31 Dec Yielding – The beauty of giving & receiving.
“You can trip on a flat floor!”, my parents used to exclaim, reflecting my clumsy, gawky frame that shot up to 5’9” by the time I was thirteen years old. They weren’t wrong. The ground seemed so far away as my eyes increasingly climbed the pole of my being. While through dance and other sports I could exhibit tremendous coordination through movement, simply navigating space and gravity to hold myself upright, my entire self seemed as confused as a great dane puppy skidding across a slick tile floor.
The negotiation of gravity and space is the primary issue of our moving. All body plans from geckos to kangaroos have uncovered a tremendous solution to work with the magnetism of earth through their uniquely formed structure. From the pronking of a gazelle to the waddle of a penguin, each creature carries the history of a few million years of evolution, evolving from cellular solution to matter in ever more elegant and sophisticated patterns.
The human is the single bipedal creature. This evolutionary push has given us tremendous advantage, particularly with the use of our upper limbs. As we all re-enact this upright maneuver when we learn to walk, there is a tremendous developmental brain push and corresponding body mapping. Yet as we move away from rolling on our belly and up to the vertical discovery of walking, we can sometimes lose our connection to the earth.
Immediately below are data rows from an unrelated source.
Computed values

Within DFT-PBEsol, the (100) ordered Mg0.25Zn0.75O surface [Imm2, #44] (6.9 Å thick layer) is found to have an average nearest-neighbor distance ⟨dNN⟩ of 1.932 angstrom, a vertical distance between the film's topmost and bottommost nuclei of 5.308 angstrom and a shortest nearest-neighbor distance of 1.875 angstrom.

Within PBE+D3(BJ), O_N (site 2 of 2) in beta-Ge3N4 (1 out of 16) is found to have a calculated widest DOS gap near the Fermi level EF of 1.195 eV and a calculated occupied-unoccupied gap of 0.000 eV.

Within DFT-PBE, the (100) Ni2CuSn surface [Ama2, #40] (8.6 Å thick layer) is found to have a surface energy per unit area of 1.14 J m-2.

Within HSE06@PBE, the (0001) α-quartz SiO2 surface [P3121, #152] (7.3 Å thick layer) is found to have a calculated bandgap of 5.54 eV. Experimentally, bulk SiO2 (quartz, P3121) has a band gap of 9.0 eV (approximate).

InAl2Sb3 [Cm, #8] was studied in DFT-PBEsol, where its calculated widest DOS gap near the Fermi level EF equals 0.800 eV and its calculated occupied-unoccupied gap equals 0.800 eV.

Y4S3O3 [Pnc2, #30] was studied in MACE-MPA-0 (machine-learned potential), where its formation energy per atom equals -2.71 eV per atom.

the (010) CoNiB surface [Ima2, #46] (4.9 Å thick layer) was studied in DFT-PBEsol, where its work function equals 4.42 eV.

Within WC, Ni_Mn in Mn [Fm-3m, #225] (1 out of 27) (remark: doubtful: it includes the strain energy of another functional's geometry) is found to have a substitution energy of 0.00 eV.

There is a longing reciprocity between the earth and our feet, that is rather like the tensile support of two humans pushing hands into one another to balance weight. The sweet feeling of the equanimity of supportive forces is a concept that comes from the world of Body Mind Centering®. It is called yielding.
Yielding is a meta-concept. It is a balanced push-pull between forces that is demonstrated elegantly in Tai Chi or Qi Gong, the float of a butterfly through space, or the sweet curl of a baby resting into its mother’s arms. We can see it most clearly if we look at its extreme opposites: propping, which is harnessing one’s body force against gravity, in the way a military posture tenses muscles into an artificial alertness. Or collapsing, the slumped fall of the body into gravity, like a small child that has not yet found its own sense of support. Yielding is the sweet balance between the two.
I can look at my clumsiness in growing up as an extreme pendulum between propping and collapsing. If I look back at class photos, holding an erect, upper thoracic thrust forward in an attempt to appear alert and “sit up straight”, I see the superimposition of propping. Pulling myself against gravity in order to appear correct. Yet the minute my attention waned, I would find myself slouching my height, overruled by gravity’s pull. Yielding, just like the perfect slide into traffic on the freeway, is that balance between giving and receiving with the earth’s pull. It is like partners balanced in a duet dance.
In application it is not just one’s own body weight in relationship to the earth but also into the space around. The atmosphere of air. One’s hands can slide into surrounding space like a swan’s body glides evenly through water. One can yield into a room, both receiving the activity of what is in motion, and also establish enough presence to become known in the space. In asana we can give and receive our weight into the floor, bone into bone, body into space, pose into pose.
In sharing the practice of yielding with others the invitation is to melt into the easeful dance of life feeling both supported and easeful. Where do we prop? Willfully holding ourselves against gravity perhaps holding the signatures of our families of origin, our dance teachers, our own thoughts using more effort that is necessary to navigate. And where do we collapse, losing our own bodies sense of integrity, levity and vitality, perhaps holding a slight tone of helplessness or defeat.
This is the beauty of yield. My now self has made a main practice of discovering this balance between giving and receiving, and finally I have been able to feel the gift of the flat floor reaching up to support my height. I have been able to grow from an over-sized puppy into a more graceful entity traveling through space with ease.